Column, review, essay

  • Writer's pictureJudith Linders

Woods

There is no place I would rather be than in the woods.


Woods have a special place in my heart.

Just before I was born my parents moved to a little village in Germany, in the Weserbergland. I grew up with hills and woods. I still remember how it feels to kick around in a big pile of autumn leaves. How steep the path was to the restaurant where we would drink hot chocolate after a long walk. My love of woods started there. When I started photography it wasn't long before I was exploring woods. My town of Nijmegen is surrounded by a varied landscape and at St.
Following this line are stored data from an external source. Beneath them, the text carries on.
First-principles data

| Compound | Case | Functional | Remark | Result |
|---|---|---|---|---|
| α-cristobalite SiO2(101) with 4.9 single silanols per nm² | reaction O-SiH2I* + O3 → O-SiHI(OOOH)* (oxidant's insertion; following O-H* + SiH2I2 → O-SiH2I* + HI; the grafted Si is bonded to one O of the surface), 1.63 nm² cell | transition-state theory on HSE06-D3(BJ)//r2SCAN+rVV10 | not checked against measurements; one determinant describes ozone poorly | log10 of the rate of crossing the barrier in s⁻¹ (from the gas at 1 Torr, per free site, 100 °C) 0.8; log10 of the rate of crossing the barrier in s⁻¹ (from the gas at 1 Torr, per free site, 200 °C) 1.1; log10 of the rate of crossing the barrier in s⁻¹ (from the gas at 1 Torr, per free site, 300 °C) 1.3; log10 of the rate of crossing the barrier in s⁻¹ (from the gas at 1 Torr, per free site, 400 °C) 1.5; log10 of the rate constant of crossing the barrier in s⁻¹ (from the adsorbed state, 100 °C) 10.2 |
| Si(110) surface with each topmost Si atom bonded to one H atom | etch step (*Si)(*SiH)2SiF + H2O(g) → (*SiH)2SiF(OH) + *SiH (H2O breaking the Si-Si back bond), 1.25 nm² cell | transition-state theory on r2SCAN+rVV10 | this method missed its lab check on barriers; a higher saddle may lie on the way | log10 of the rate of crossing the barrier in s⁻¹ (from the gas at 1 Torr, per free site, 25 °C) -15.5; log10 of the rate of crossing the barrier in s⁻¹ (from the gas at 1 Torr, per free site, 250 °C) -7.8; log10 of the rate of crossing the barrier in s⁻¹ (from the gas at 1 Torr, per free site, 600 °C) -3.6; log10 of the rate constant of crossing the barrier in s⁻¹ (from the adsorbed state, 25 °C) -10.1; log10 of the rate constant of crossing the barrier in s⁻¹ (from the adsorbed state, 250 °C) -1.2 |
| Si0.5Ge0.5(100)-(2×1), with one H on each dimer atom | etch step (*Ge)(*Si)SiF2 + HF(g) → (*Si)SiF3 + *GeH (HF breaking the Si-Ge back bond; once the site has reacted with 1 HF), at a site where one Si atom starts bonded to F at 1.60, F at 1.60, Si at 2.35, Ge at 2.38 Å, 1.22 nm² cell | transition-state theory on r2SCAN+rVV10 | this method missed its lab check on barriers; one random arrangement of the alloy | log10 of the rate of crossing the barrier in s⁻¹ (from the gas at 1 Torr, per free site, 25 °C) -14.6; log10 of the rate of crossing the barrier in s⁻¹ (from the gas at 1 Torr, per free site, 250 °C) -7.1; log10 of the rate of crossing the barrier in s⁻¹ (from the gas at 1 Torr, per free site, 600 °C) -3.0; log10 of the rate constant of crossing the barrier in s⁻¹ (from the adsorbed state, 25 °C) -8.4; log10 of the rate constant of crossing the barrier in s⁻¹ (from the adsorbed state, 250 °C) 0.2 |
| Ge(100)-(2×1) saturated with coadsorbed OH and H (one of each per dimer, OH in a same-side arrangement along the row) | etch step (*Ge)2(*GeH)Ge(OH) + HCl(g) → (*Ge)2(*GeH)GeCl + H2O(g) (HCl replacing OH), at the Ge that starts bonded to O at 1.80, Ge at 2.44, Ge at 2.45 and Ge at 2.52 Å, whose 1.80 Å bond breaks, 1.28 nm² cell | transition-state theory on RPBE//r2SCAN+rVV10 | r2SCAN+rVV10 missed its lab check on barriers; a higher saddle may lie on the way; the saddle covers only a later part of the step | log10 of the rate of crossing the barrier in s⁻¹ (from the gas at 1 Torr, per free site, 250 °C) 2.1; log10 of the rate of crossing the barrier in s⁻¹ (from the gas at 1 Torr, per free site, 600 °C) 2.2 |
| β-Si3N4(0001) surface with 6.0 Cl atoms and 6.0 NH groups per nm² | etch step (*N)2(*NH)SiCl + H2O(g) → (*N)2(*NH)Si(OH) + HCl(g) (H2O replacing Cl), 1.50 nm² cell | transition-state theory on HSE06-D3(BJ)//r2SCAN+rVV10 with a CCSD(T) cluster correction | r2SCAN+rVV10 missed its lab check on barriers | log10 of the rate of crossing the barrier in s⁻¹ (from the gas at 1 Torr, per free site, 25 °C) -22.4; log10 of the rate of crossing the barrier in s⁻¹ (from the gas at 1 Torr, per free site, 250 °C) -12.1; log10 of the rate of crossing the barrier in s⁻¹ (from the gas at 1 Torr, per free site, 600 °C) -6.5; log10 of the rate constant of crossing the barrier in s⁻¹ (from the adsorbed state, 25 °C) -16.1 |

Jansberg I found a place that is very similar to my birthplace: woods and hills.

But my, isn't it difficult to take good photographs in the woods! I hadn't expected that. When you stroll through woods you see how beautiful they are, but don't notice so much that they are really chaotic. When you start photographing there, that soon changes. I was disappointed quite often, when I discovered I hadn't been able to translate the beauty I saw into a one dimensional image. It took me many trips to Jansberg and lots of practising before I took my first satisfactory shot. Today I have even shot some good photographs in chaotic parts of the wood. But those shots were years in the making.


Beautiful chaos in the woods

Despite the frustration of shooting sub par photos I kept going back to Jansberg. I didn't go there just for my photography. As I said, woods have a special place in my heart.

Jansberg is a very varied wood, with coniferous trees and a great diversity of deciduous trees. It is a relatively quiet spot and sometimes I will wander for hours without meeting other people. Then perhaps a fox crosses my path. "Hmmm, a human, what shall I do now?" That fox, with its swagger that slowly strides past me, only to disappear into the shrubs like lightning. What luxury in our overpopulated country.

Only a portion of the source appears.